He said that the opportunity for abusing the system will be great. "The temptation to spin this stuff in a partisan way will be very strong -- probably irresistible," he said. "The other ominous feature is that this includes the intelligence agencies. They are in the business of misinformation. God only knows where that goes."

New allegations emerged Thursday that the Clinton administration has been trying to control how American news organizations cover foreign affairs, at least since the Bosnia peacekeeping mission in 1996.

According to a former government official, who insisted on anonymity, the White House created a Strategic Planning Directorate, which used the State Department and USIA to pressure American reporters into favorable coverage of the U.S. troop deployment in Bosnia-Herzegovina.

It came into being just prior to the 1996 presidential election. "I heard them talk about it in conference telephone calls --how they had to control the media out there, the bureau chiefs, because if the Republicans picked this up [the Clinton administration] would be exposed as having no foreign policy," said the former government official.

Shortly after President Clinton won re-election in 1996, the administration announced that U.S. troops would not be home by Christmas, as promised. Today, nearly three years later, some 7,000 U.S. troops remain in Bosnia.

"The U.S. public wanted to know how long American troops had to be there," said the ex-official. "The Clinton people said 'only one year,' and [that] they would be home in December, after the election. But everyone knew the only way to keep the warring sides apart was robust international and American presence."

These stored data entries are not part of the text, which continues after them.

formula; symmetry; system; method; remark; result; expt.
W2TiVO8; Pmmm, #47; +3% biaxial strain parallel to (001); GGA-PBE; doubtful; "cell parameter a 2.910 angstrom; unit-cell edge length b 6.897 angstrom; unit cell dimension c 6.808 angstrom; theoretical density 7.225 g/cc; average nearest-neighbor distance ⟨d_NN⟩ 2.000 angstrom; minimum distance from Ti to its nearest neighbors 2.000 angstrom"; -
PtCo3Si4; Amm2; +1.5% biaxial strain in the (010) plane; GGA-PBEsol; -; "cell parameter a 3.483 angstrom; unit-cell edge length b 5.549 angstrom; unit cell dimension c 9.835 angstrom; theoretical density 8.461 g/cc; average nearest-neighbor distance ⟨d_NN⟩ 2.349 angstrom; minimum distance from Co to its nearest neighbors 2.312 angstrom"; -
1T-TaS2; P-3m1; at 2 GPa; PBE+D3(BJ); -; "cell parameter a 3.303 angstrom; unit cell dimension c 5.651 angstrom; theoretical density 7.621 g/cc; average nearest-neighbor distance ⟨d_NN⟩ 2.458 angstrom; minimum distance from S to its nearest neighbors 2.458 angstrom; longest S bond length in the first coordination shell 2.458 angstrom"; "TaS2 (1s, P-3m1) at ambient pressure: density 7.1 g/cm³ (pycnometry); TaS2 (α, CdI2 type, P-3m1) at ambient pressure: a = 3.35, c = 5.86 Å"
Cu2MgHfSe4; P-3m1; -; GGA-PBEsol; -; "cell parameter a 3.760 angstrom; unit cell dimension c 15.06 angstrom; theoretical density 5.817 g/cc; average nearest-neighbor distance ⟨d_NN⟩ 2.332 angstrom"; -
CuAu-type In0.5Ga0.5P; -; uniaxially strained by +0.75% along [110]; GGA-PBEsol; -; "cell parameter a 3.998 angstrom; unit cell dimension c 5.676 angstrom; theoretical density 4.510 g/cc; average nearest-neighbor distance ⟨d_NN⟩ 2.419 angstrom; minimum distance from In to its nearest neighbors 2.523 angstrom; longest In bond length in the first coordination shell 2.523 angstrom"; -
CSn5; Imm2; at 2 GPa; GGA-PBEsol; -; "cell parameter a 4.128 angstrom; unit-cell edge length b 12.68 angstrom; unit cell dimension c 6.042 angstrom; theoretical density 6.357 g/cc; average nearest-neighbor distance ⟨d_NN⟩ 2.397 angstrom; average distance from the Sn site to its first coordination shell 2.603 angstrom"; -
ordered InAs0.75Sb0.25; Fmm2, #42; -; GGA-PBEsol; -; "cell parameter a 8.776 angstrom; unit-cell edge length b 8.784 angstrom; unit cell dimension c 12.36 angstrom; theoretical density 5.617 g/cc; average nearest-neighbor distance ⟨d_NN⟩ 2.661 angstrom"; -
Zr2InC MAX phase; P6_3/mmc, #194; -1.5% biaxial strain parallel to (0001); r²SCAN; -; "cell parameter a 3.313 angstrom; unit cell dimension c 15.16 angstrom; theoretical density 7.128 g/cc; average nearest-neighbor distance ⟨d_NN⟩ 2.509 angstrom; minimum distance from Zr to its nearest neighbors 2.285 angstrom; longest Zr bond length in the first coordination shell 2.285 angstrom"; "unstrained Zr2InC (MAX phase, P63/mmc): a = 3.34, c = 14.91 Å; unstrained Zr2InC (P63/mmc): density 7.1 g/cm³"
Cd4SSeTe2; Pm, #6; +3% biaxial strain parallel to (001); GGA-PBEsol; -; "cell parameter a 7.416 angstrom; unit-cell edge length b 4.532 angstrom; unit cell dimension c 7.363 angstrom; theoretical density 5.475 g/cc; average nearest-neighbor distance ⟨d_NN⟩ 2.649 angstrom; minimum distance from Te to its nearest neighbors 2.779 angstrom"; -
SnSiGe8C2; Cm, #8; -; GGA-PBEsol; -; "cell parameter a 19.89 angstrom; unit-cell edge length b 3.796 angstrom; unit cell dimension c 6.579 angstrom; theoretical density 5.325 g/cc; average nearest-neighbor distance ⟨d_NN⟩ 2.208 angstrom; lattice parameter β (conventional cell) 109.3 degrees"; -
HfNb4N5; I4/mmm, #139; under 12 GPa; GGA-PBE; -; "cell parameter a 3.087 angstrom; unit cell dimension c 22.27 angstrom; theoretical density 9.705 g/cc; average nearest-neighbor distance ⟨d_NN⟩ 2.176 angstrom; minimum distance from Nb to its nearest neighbors 2.177 angstrom; longest Nb bond length in the first coordination shell 2.366 angstrom"; -
silver niobium oxide; Pm-3m, #221; -; GGA-PBEsol; -; "cell parameter a 3.948 angstrom; theoretical density 6.715 g/cc; average nearest-neighbor distance ⟨d_NN⟩ 2.137 angstrom"; "a = 3.96 Å (cubic Pm-3m, 903 K); AgNbO3 (phase not stated): density 6.8 g/cm³ (theoretical (X-ray) density)"
Ge3Sc2Se3Te3; C2/m; at 1 GPa; GGA-PBE; -; "cell parameter a 12.69 angstrom; unit-cell edge length b 5.750 angstrom; unit cell dimension c 8.091 angstrom; theoretical density 5.441 g/cc; average nearest-neighbor distance ⟨d_NN⟩ 2.776 angstrom; minimum distance from Te to its nearest neighbors 2.844 angstrom"; -
BiSbGa2Te6; Pm, #6; -; PBE+D3(BJ); -; "cell parameter a 7.266 angstrom; unit-cell edge length b 4.115 angstrom; unit cell dimension c 10.00 angstrom; theoretical density 7.051 g/cc; average nearest-neighbor distance ⟨d_NN⟩ 2.884 angstrom; lattice parameter β (conventional cell) 103.2 degrees"; -
Sn2SiGeO8; Pmmm; -; GGA-PBEsol; -; "cell parameter a 3.006 angstrom; unit-cell edge length b 6.414 angstrom; unit cell dimension c 6.536 angstrom; theoretical density 6.142 g/cc; average nearest-neighbor distance ⟨d_NN⟩ 1.906 angstrom; minimum distance from Sn to its nearest neighbors 1.975 angstrom"; -
VSi5C6; P-4m2, #115; uniaxially strained by +0.75% along [001]; GGA-PBEsol; -; "cell parameter a 3.089 angstrom; unit cell dimension c 13.32 angstrom; theoretical density 3.441 g/cc; average nearest-neighbor distance ⟨d_NN⟩ 1.895 angstrom; minimum distance from C to its nearest neighbors 1.887 angstrom; longest C bond length in the first coordination shell 1.940 angstrom"; -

This former official said this was widely discussed. "In the conference calls, they openly discussed how they had to prevent American journalists from discussing this," he said.

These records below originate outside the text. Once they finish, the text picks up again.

compound; space group; system; method; remark; result
TaSi; Pnma; -; v2-sregTM; -; density of states within about 0.4 eV of the Fermi energy 0.512 states/eV per atom
K2Sc2As2O; I4/mmm; -; PBEsol; -; density of states within about 0.4 eV of the Fermi energy 0.203 states/eV per atom
tetragonal V4Mo3Co; P4/mmm, No. 123; Nb_Mo (8-fold site), 1 out of 12; PBEsol; -; "density of states within about 0.4 eV of the Fermi energy 0.968 states/eV per atom; spin polarization near the Fermi level 7.72 %; M_tot per cell 3.758 Bohr magnetons; largest atomic spin magnetic moment 0.866 Bohr magnetons"
cubic MgNi4Sb; F-43m, No. 216; In_Mg, 1 out of 4; HSE06; -; density of states within about 0.4 eV of the Fermi energy 0.479 states/eV per atom
Co2FeSi; Fm-3m; Rh substituting for Co, 1 in 16; HSEsol; -; "density of states within about 0.4 eV of the Fermi energy 0.114 states/eV per atom; spin polarization near the Fermi level 99.51 %; M_tot per cell 48 Bohr magnetons; largest atomic spin magnetic moment 3.328 Bohr magnetons"
RuNiCu4Al6; P4mm; neutral Ru-on-Cu antisite (site 2 of 4), 48-atom cell; r2SCAN+SOC; -; density of states within about 0.4 eV of the Fermi energy 0.242 states/eV per atom
cubic Co4GaSe8; F-43m, No. 216; -; r2SCAN+rVV10; -; density of states within about 0.4 eV of the Fermi energy 0.519 states/eV per atom
MoSi2-type Cr2Al; -; Ni_Al, with 11.1% nickel; GAM; -; density of states within about 0.4 eV of the Fermi energy 0.925 states/eV per atom
marcasite-type NiSe2; -; Cu_Ni, 1 out of 8; r2SCAN; -; density of states within about 0.4 eV of the Fermi energy 0.613 states/eV per atom
rhombohedral Be17Ta2; R-3m, No. 166; neutral V_Be (10-fold site), 38-atom simulation cell; BEEF-vdW; -; density of states within about 0.4 eV of the Fermi energy 0.194 states/eV per atom
tetragonal LaV2Si2C; P4/mmm, No. 123; Ge_Si, 1 out of 8; OFR2; -; density of states within about 0.4 eV of the Fermi energy 0.652 states/eV per atom
tetragonal Fe5CoNi4; P4/mmm, No. 123; -; PBEsol; -; "density of states within about 0.4 eV of the Fermi energy 0.991 states/eV per atom; spin polarization near the Fermi level -19.20 %; largest atomic spin magnetic moment 2.588 Bohr magnetons"
monoclinic InB5P3As3; Cm, No. 8; Te_As (next to 3 B and 1 In), 1 out of 9; vdW-DF; -; density of states within about 0.4 eV of the Fermi energy 0.186 states/eV per atom
Ta3W2Mo4; P-3m1; -; GAM; -; density of states within about 0.4 eV of the Fermi energy 0.541 states/eV per atom
FePtPdNi5; Pmmm; neutral Ni vacancy (next to 2 Fe, 8 Ni and 2 Pt), 32-atom cell; r2SCAN+rVV10; -; "density of states within about 0.4 eV of the Fermi energy 0.889 states/eV per atom; spin polarization near the Fermi level -64.14 %; M_tot per cell 29.86 Bohr magnetons; largest atomic spin magnetic moment 3.262 Bohr magnetons"
D022 VPt3; I4/mmm, No. 139; Sc_Pt (site 2 of 2), 1 out of 27; r2SCAN+D3(BJ)-ATM; -; "density of states within about 0.4 eV of the Fermi energy 0.770 states/eV per atom; spin polarization near the Fermi level 41.21 %; M_tot per cell 10.24 Bohr magnetons; largest atomic spin magnetic moment 1.531 Bohr magnetons"
hexagonal TiCu2Al; P6_3/mmc, No. 194; -; rev-vdW-DF2; -; density of states within about 0.4 eV of the Fermi energy 0.469 states/eV per atom
trigonal Ti6NO2; P-31m, No. 162; neutral B_i, 27-atom simulation cell; r2SCAN; -; density of states within about 0.4 eV of the Fermi energy 0.514 states/eV per atom
MnCu2Al Heusler alloy; Fm-3m; Si substituting for Al, 12.5% Si; r2SCAN; -; "density of states within about 0.4 eV of the Fermi energy 0.307 states/eV per atom; spin polarization near the Fermi level -10.57 %; M_tot per cell 30.22 Bohr magnetons; largest atomic spin magnetic moment 3.854 Bohr magnetons"
Y6TaO12; R-3; S substituting for O (next to 4 Y), 8.33% S; r2SCAN; -; density of states within about 0.4 eV of the Fermi energy 0.167 states/eV per atom
rhombohedral Mn2AuN; R-3m, No. 166; neutral V_N, 28-atom simulation cell; r2SCAN; -; "density of states within about 0.4 eV of the Fermi energy 0.527 states/eV per atom; spin polarization near the Fermi level 3.78 %; M_tot per cell 53.25 Bohr magnetons; largest atomic spin magnetic moment 3.655 Bohr magnetons"
rock-salt MnN; Fm-3m; F substituting for N, 1 in 16; HISS; not the ground state; "density of states within about 0.4 eV of the Fermi energy 0.157 states/eV per atom; spin polarization near the Fermi level 99.87 %; M_tot per cell 66 Bohr magnetons; largest atomic spin magnetic moment 4.232 Bohr magnetons"
YRh3B2; P6/mmm; C substituting for B, 1 in 12; PBEsol; -; density of states within about 0.4 eV of the Fermi energy 0.374 states/eV per atom
cubic La6In2C; Fm-3m, No. 225; -; HSEsol; -; density of states within about 0.4 eV of the Fermi energy 0.768 states/eV per atom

The source said that USIA officials and National Security Adviser Samuel R. Berger tried to convince American editors not to publish accounts by their reporters who wrote that Bosnia was unsafe for Americans, that Muslim extremists were a threat, and that the warring sides would never be pacified.

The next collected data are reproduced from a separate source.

| Crystal | Symmetry | System | Theory | Remark | Result |
|---|---|---|---|---|---|
| LuRu deposited on a-HfSiO<sub>4</sub> | - | - | r2SCAN with HSE06 band edges | a learned potential made the glass; doubtful | Schottky barrier height for holes 4.96 eV |
| Mg contact on InP (001) | - | - | r²SCAN | - | interface energy per unit area -0.361 J m⁻² |
| film of hexagonal Dy (10-10) on orthorhombic GeSe (100), fit 3 | - | - | r2SCAN+rVV10 with HSE06 band edges | this method failed a lab check: a barrier's change between two metals on one substrate; 4f levels left out | Schottky barrier height for electrons 0.123 eV; Schottky barrier height for holes 1.21 eV |
| fcc Au (110) on a monoclinic Ba<sub>3</sub>P<sub>14</sub> (10-1) substrate, fit 3 | - | - | r2SCAN+rVV10 | - | shortest distance across the interface 2.26 Å; potential step due to the interface dipole 1.24 eV |
| GeSn (Sn fraction 0.125)/SiGe (Ge fraction 0.71875) interface (substrate: Ge<sub>0.9</sub>Sn<sub>0.1</sub>(001)) | - | - | HSE06+SOC | - | E<sub>c</sub>(Si<sub>0.28125</sub>Ge<sub>0.71875</sub>) - E<sub>c</sub>(Ge<sub>0.875</sub>Sn<sub>0.125</sub>) 0.0258 eV; E<sub>v</sub>(Ge<sub>0.875</sub>Sn<sub>0.125</sub>) - E<sub>v</sub>(Si<sub>0.28125</sub>Ge<sub>0.71875</sub>) 0.208 eV; calculated energy gap of Ge<sub>0.875</sub>Sn<sub>0.125</sub> 0.280 eV; calculated energy gap of Si<sub>0.28125</sub>Ge<sub>0.71875</sub> 0.514 eV |
| R-3m KLaTe2(10-14) on F-43m GaAs(110) | - | - | r2SCAN+rVV10 | - | separation work 0.344 J m⁻²; shortest distance across the interface 2.64 Å; potential step due to the interface dipole -0.865 eV |
| P4/nmm SnO(001) on F-43m BN(100), fit 2 | - | - | r2SCAN+rVV10 | - | separation work 1.88 J m⁻²; shortest distance across the interface 2.32 Å; potential step due to the interface dipole -2.44 eV |
| Al with Ge in solid solution (900 K) | - | - | r²SCAN | - | ΔG<sub>seg</sub> (bulk → GB) -0.377 eV; strongest segregation energy -0.427 eV; ΔV per solute atom 1.99 Å^3 |
| amorphous Mg2Y2O5 on 4H-SiC | - | - | r²SCAN | a learned potential made the glass | insulator density 4.18 g/cm^3; optical permittivity of the dielectric 3.44 |
| Pmn21 Cu2MgSiS4(010) on I-42m Cu2CdSnTe4(103) | - | - | r2SCAN+rVV10 | - | separation work 0.263 J m⁻²; shortest distance across the interface 2.57 Å; potential step due to the interface dipole 0.203 eV |
| NaCl-type NdTe (100) on an antifluorite Rh<sub>2</sub>P (100) substrate | - | - | r2SCAN+rVV10 | - | separation work 2.56 J m⁻²; shortest distance across the interface 2.52 Å; CPD -1.14 eV |
| fcc Rh (111) on a trigonal BaMg<sub>2</sub>As<sub>2</sub> (0001) substrate | - | - | r2SCAN+rVV10 | - | shortest distance across the interface 2.47 Å; potential step due to the interface dipole 2.05 eV |
| Ti5Te8 | C2/m | (20-1) surface | r²SCAN | - | E<sub>vac</sub> − E<sub>F</sub> 4.16 eV |
| film of fcc Pt (111) on orthorhombic Sr<sub>3</sub>P<sub>4</sub> (010) | - | - | r2SCAN+rVV10 with HSE06 band edges | this method failed a lab check: a barrier's change between two metals on one substrate | Schottky barrier height for electrons 0.624 eV; Schottky barrier height for holes 0.877 eV |
| Ni (111) on a WO<sub>3</sub> (001) substrate | - | - | r2SCAN+rVV10 with HSE06 band edges | - | Schottky barrier height for electrons 0.206 eV |
| cubic LaSn<sub>3</sub> (110) on a cubic MgAl<sub>2</sub>O<sub>4</sub> (110) substrate | - | - | r2SCAN+rVV10 | this method failed a lab check: work of separation | separation work 0.958 J m⁻² |
| C2/m Pt3Si(110) on P63/mmc CaIn2P2(0001) | - | - | r2SCAN+rVV10 with HSE06 band edges | this method failed a lab check: a barrier's change between two metals on one substrate | Schottky barrier height for electrons 1.32 eV; Schottky barrier height for holes -0.178 eV |
| P63mc AlN(10-10) on Cmc21 Al4CO4(110) | - | - | r2SCAN+rVV10 with HSE06 band edges | - | E<sub>v</sub>(AlN) - E<sub>v</sub>(Al<sub>4</sub>CO<sub>4</sub>) -0.0760 eV; E<sub>c</sub>(AlN) - E<sub>c</sub>(Al<sub>4</sub>CO<sub>4</sub>) 0.360 eV |
| GaN–a-Al<sub>0.9</sub>Mg<sub>0.1</sub>O<sub>1.05</sub>N<sub>0.26</sub> interface | - | - | r²SCAN | a learned potential made the glass | insulator density 2.85 g/cm^3; optical permittivity of the dielectric 2.92 |
| WSeS/HfSSe vdW heterojunction | - | - | HSE06 with r2SCAN's spin-orbit shift | - | calculated energy gap of HfSSe 1.41 eV; calculated energy gap of WSeS 1.90 eV |
| orthorhombic Hf<sub>3</sub>AlN (001) on a trigonal CaMg<sub>2</sub>Sb<sub>2</sub> (0001) substrate | - | - | r2SCAN+rVV10 | this method failed a lab check: work of separation | separation work 1.40 J m⁻² |
| cubic GaAs (110) on a hexagonal SrCuAs (10-10) substrate | - | - | r2SCAN+rVV10 | - | separation work 0.649 J m⁻²; shortest distance across the interface 2.28 Å; potential step due to the interface dipole 0.662 eV |
| monoclinic HfS<sub>3</sub> (001) on a monoclinic Nb<sub>2</sub>O<sub>5</sub> (100) substrate | - | - | r2SCAN+rVV10 | - | separation work 0.359 J m⁻²; shortest distance across the interface 3.01 Å; potential step due to the interface dipole -0.620 eV |
| hexagonal Nb<sub>2</sub>GaC (0001) on an α-W (110) substrate | - | - | r2SCAN+rVV10 | - | separation work 5.60 J m⁻²; shortest distance across the interface 2.65 Å; CPD -0.212 eV |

Ivo Daalder, who was a staffer on the National Security Council at the time, said discussions had no ulterior motives.

Mr. Daalder, who is now at the Brookings Institution, said the talks among the USIA, National Security Council and other agencies "had the sole purpose of making sure they share information among them, and when the U.S. government speaks to the outside world, it does so in a coordinated manner."

Mr. Daalder said "there was no deliberate campaign designed to put out false information prior to the 1996 presidential election."

He said that USIA did increase staffing and efforts to convince American reporters in Bosnia of the administration's perspective in September, prior to the Bosnian elections.